Nevertheless, it is certainly true that Marx and Engels and the workers’ movement were unable to detect and attempt to forestall the countermeasures that bourgeois institutions and capitalist industry were already beginning to implement in the opposite direction, that is, the exasperation of chauvinist and nationalist conflicts fomented by means of the breakdown of working-class composition through industrial and income policies; and that this inability meant that this counter-revolutionary and reactionary strategy of the European bourgeoisie went entirely unanswered and unopposed by the workers’ movement in all its manifestations. We shall try to show how the failure on the part of Marx and Engels and of the entire European workers’ movement leading up to and including the Third International to develop an effective historico-materialist or Marxist political theory, and specifically a theory of the bourgeois State as a collective capitalist able to affect and direct the social stratification of society through its social policies, resulted in the inability of this movement to support existing liberal parliamentary institutions and to contrast and defeat totalitarianism.
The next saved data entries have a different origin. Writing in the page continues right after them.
cubic AlGeV$_{6}$ [Pm-3, no. 200] | HSE (remark: doubtful) | net magnetic moment μ 0.33 μB/atom
rhombohedral F$_{3}$O$_{3}$Rb$_{3}$W [R3, no. 146], applied [1-100]–[11-20] shear of +3% | r²SCAN | static dielectric constant ε$_{0}$ 7.3
VSnO2 [R-3m] | LDA+U | net magnetic moment μ 0.50 μB/atom
VRuSi [I4mm], on the lattice of MoRuSi | HSE | density of states N(E) averaged over approximately E$_{F}$ ± 0.2 eV 0.578 states/eV per atom | ⟨v$_{F}$⟩ 3.884 10⁵ m/s
Mg2STe [R-3m] | r²SCAN | mass density 3.963 g cm⁻³ | average nearest-neighbour interatomic distance 2.772 Å | length of lattice vector a 3.950 Å | unit cell dimension c 38.74 Å | average distance from the Mg site to its 6 nearest neighbors 2.797 Å
trigonal Ge$_{3}$S$_{3}$Se$_{2}$Te [P3m1, no. 156] | rVV10 | enthalpy of formation -0.15 eV per atom
tetragonal F$_{4}$Rb$_{2}$V [I4/mmm, no. 139] | r²SCAN+D3(BJ) | net magnetic moment μ 0.00 μB/atom
orthorhombic Rh$_{5}$Ti [Cmmm, no. 65] | GGA-PBEsol | wavenumber of the lowest-lying optical phonon at the Brillouin zone centre (negative if imaginary) 143.8 cm^-1
tetragonal SeSiZr [P4/nmm, no. 129] | r²SCAN | C$_{44}$ 68.24 GPa | highest Gamma-point phonon wavenumber of the calculated cell 380.7 cm^-1 | Voigt-Reuss-Hill Poisson ratio ν$_{VRH}$ 0.174 | longitudinal sound speed in the polycrystalline material 5.224 km/s | transverse wave speed c$_{T}$ in a polycrystalline solid 3.283 km/s | Debye temperature derived from elastic moduli 402.7 K
tetragonal Cu$_{2}$GeMgSe$_{4}$ [I-42m, no. 121], uniaxially strained by -1.5% along [001] | LDA+U | theoretical energy gap 0.40 eV
trigonal BaIrO$_{6}$Si [P312, no. 149], uniaxially strained by +2% along [11-20] | HSE | maximum local spin moment 1.354 Bohr magnetons | energy relative to the unstrained structure 2.947 meV/atom | uniaxial normal stress (compression negative) 3.492 GPa
tetragonal Pt$_{2}$ScZn [P4/mmm, no. 123] | GGA-PBEsol | incompressibility 172 GPa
Ti-Fe-Cu compound Ti₄FeCu₃ (space group P4/mmm, tetragonal) by DFT (PBEsol) => density of states within about 0.2 eV of the Fermi level 1.129 states/eV per atom, spin polarisation near the Fermi level 9.82 %, shear modulus (Hill average) 38.21 GPa, Young's modulus (Hill average) 106.0 GPa, elastic constant C11 192.4 GPa, elastic constant C12 126.8 GPa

These errors of analysis do not mean that the historico-materialist method which places the social relations of production well ahead of other broad “cultural” or “political” considerations was also erroneous or inappropriate or even inadequate, as most of the “cultural” and historicist interpretations of revolutionary movements and fascism are keen to suggest! In an effort to prove our thesis, our next task will be therefore to trace the evolution of capitalist enterprise from the concentration of workers under one factory roof, to the concentration of capitals and the formation of social capital by means of credit, finance and the average rate of profit. We shall demonstrate that it is the transformation or evolution or development of capitalist social relations of production that direct or determine corresponding developments in the political and cultural spheres, and not the other way round, as exponents of the historicist school so loudly propound.
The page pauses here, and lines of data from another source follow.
CsCu4S3 [P4/mmm, #123], (102) surface by r2SCAN -> surface energy 0.24 J m⁻²
La3CuSnS7 [P6_3, #173], (0001) surface by r2SCAN (remark: may be polar) -> surface energy 0.73 J m⁻²
HgPt2S3 [R-3m] by r2SCAN+rVV10 -> enthalpy of formation -0.38 eV per atom
MnFeNb4O12 [P2_12_12, #18] by r2SCAN+U -> maximum local magnetic moment 4.19 Bohr magnetons, μ_0M 0.00 T, energy gain of the FM state over the most stable alternative spin configuration -1 meV per magnetic atom
YAl16Sb15O48 [R3] by optB86b-vdW -> net magnetization 0.00 Bohr magnetons per atom
α-diniobium carbide [Pnma, #62] by r2SCAN -> volume per atom 14.1 Å³ per atom
Dy3In5O12 [Ia-3d] by r2SCAN -> ε_STH − ε_VBM 1.45 eV, hole self-trapping energy 0.441 eV
ScZr2NbC4 [R-3m, #166] by r2SCAN -> shear modulus 165 GPa, Young's modulus 399 GPa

These organic institutional features of capitalist command over living labour in the production and distribution processes need to be linked to the establishment of capitalist command over a determinate territorial hinterland related principally to the mobility of the labour force and the availability of other resources for production as well as “markets” for the sale of commodities. Control over this economic hinterland enables the formation of a bourgeois class and the erection of a state-form or nation-state equipped with a strong centralized bureaucracy and above all an imponent standing army to police the hinterland. It is the drawing of this nexus between economic hinterland, bourgeoisie, nation-state, and finally all the other “cultural” and ideological manifestations of the bourgeois capitalist State, from nationalism to racism and expansionism, that will help us identify the origins, formation and development of revolutionary movements that lead to totalitarian dictatorship.
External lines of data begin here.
{"formula": "V12GaCoRh2", "sg": "Fm-3", "xc": "DFT (r2SCAN)", "formation energy [eV/atom]": -0.27}
{"formula": "Sc3FeGa3Sn2", "sg": "No. 189", "xc": "hybrid DFT (HSE06)", "remark": "doubtful: it includes the strain energy of another functional's geometry", "formation energy [eV/atom]": -0.42}
{"formula": "MgSc2Au", "sg": "P4/mmm", "xc": "hybrid DFT (HSE06)", "formation energy [eV/atom]": -0.49}
{"formula": "Pd3MnS4", "sg": "No. 84", "xc": "BEEF-vdW", "remark": "doubtful: it includes the strain energy of another functional's geometry", "formation energy [eV/atom]": -0.41}
{"formula": "Ca6NiSb2", "sg": "No. 189", "xc": "DFT (r2SCAN)", "formation energy [eV/atom]": -0.66}
{"formula": "LaYAl2", "sg": "No. 123", "xc": "hybrid DFT (HSE06)", "remark": "doubtful: it includes the strain energy of another functional's geometry", "formation energy [eV/atom]": -0.47}
{"formula": "YScSb2", "sg": "Pmmn", "xc": "r2SCAN+rVV10", "formation energy [eV/atom]": -1.27}
{"formula": "Pb5CdS6", "sg": "C2/m", "xc": "hybrid DFT (HSE06)", "formation energy [eV/atom]": -0.57}
{"formula": "Ti4TaRu", "sg": "No. 12", "xc": "hybrid DFT (HSE06)", "remark": "doubtful: it includes the strain energy of another functional's geometry", "formation energy [eV/atom]": -0.30}
{"formula": "Co6Al5Ge", "sg": "Cmmm", "xc": "DFT (PBEsol)", "formation energy [eV/atom]": -0.55}
{"formula": "ZnIn4P4S", "sg": "No. 160", "xc": "DFT (r2SCAN)", "formation energy [eV/atom]": -0.46}
{"formula": "Sc6InGaAl4N12", "sg": "No. 8", "xc": "MACE-MPA-0 (machine-learned potential)", "formation energy [eV/atom]": -1.30}
{"formula": "SrAuZn", "sg": "No. 62", "xc": "r2SCAN+D3(BJ)", "formation energy [eV/atom]": -0.60}
{"formula": "Al2SnI4Br2", "sg": "No. 1", "xc": "rev-vdW-DF2", "formation energy [eV/atom]": -0.94}
{"formula": "Mo5Ag", "sg": "No. 12", "xc": "r2SCAN+SOC", "formation energy [eV/atom]": 0.31}
{"formula": "Sr4Cu2Al3", "sg": "No. 12", "xc": "DFT (PBEsol)", "formation energy [eV/atom]": -0.14}
{"formula": "NbNi2", "sg": "No. 194", "xc": "SevenNet-0 (machine-learned potential)", "formation energy [eV/atom]": -0.20}
{"formula": "Ru4Cu3O12", "sg": "No. 204", "xc": "hybrid DFT (HSE06)", "formation energy [eV/atom]": -0.72}
{"formula": "SrY4Se5", "sg": "No. 12", "xc": "BEEF-vdW", "remark": "doubtful: it includes the strain energy of another functional's geometry", "formation energy [eV/atom]": -1.79}
{"formula": "Ta3VCu2", "sg": "No. 38", "xc": "PET-OMAD-S (machine-learned potential)", "formation energy [eV/atom]": 0.09}
{"formula": "TaV2Fe3", "sg": "No. 123", "xc": "hybrid DFT (HSE06)", "remark": "doubtful: it includes the strain energy of another functional's geometry", "formation energy [eV/atom]": 0.39}
{"formula": "BeZnTe2", "sg": "No. 26", "xc": "mBEEF", "formation energy [eV/atom]": -0.48}
{"formula": "CsRbK4Br6", "sg": "No. 12", "xc": "DFT (r2SCAN)", "formation energy [eV/atom]": -2.08}
{"formula": "RuRhCoAl", "sg": "P3m1", "xc": "r2SCAN+rVV10", "formation energy [eV/atom]": -0.22}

The obvious aim of this tracing of complex politico-economic links is to establish a historical relation between the development of capitalist industry and the nation-state, and then between nation-state and nationalism leading to the extreme totalitarian deviations of revolutionary movements. Indeed, we may claim that the greatest failure of Marxism overall was to overlook if not completely ignore the problem of the “statality” of capital, that is, the precise political institutional methods through which the capitalist bourgeoisie governs and dominates the society of capital not as a coalition or “committee” (Marx) of private producers but as a State able to muster and summon all the resources available to a society.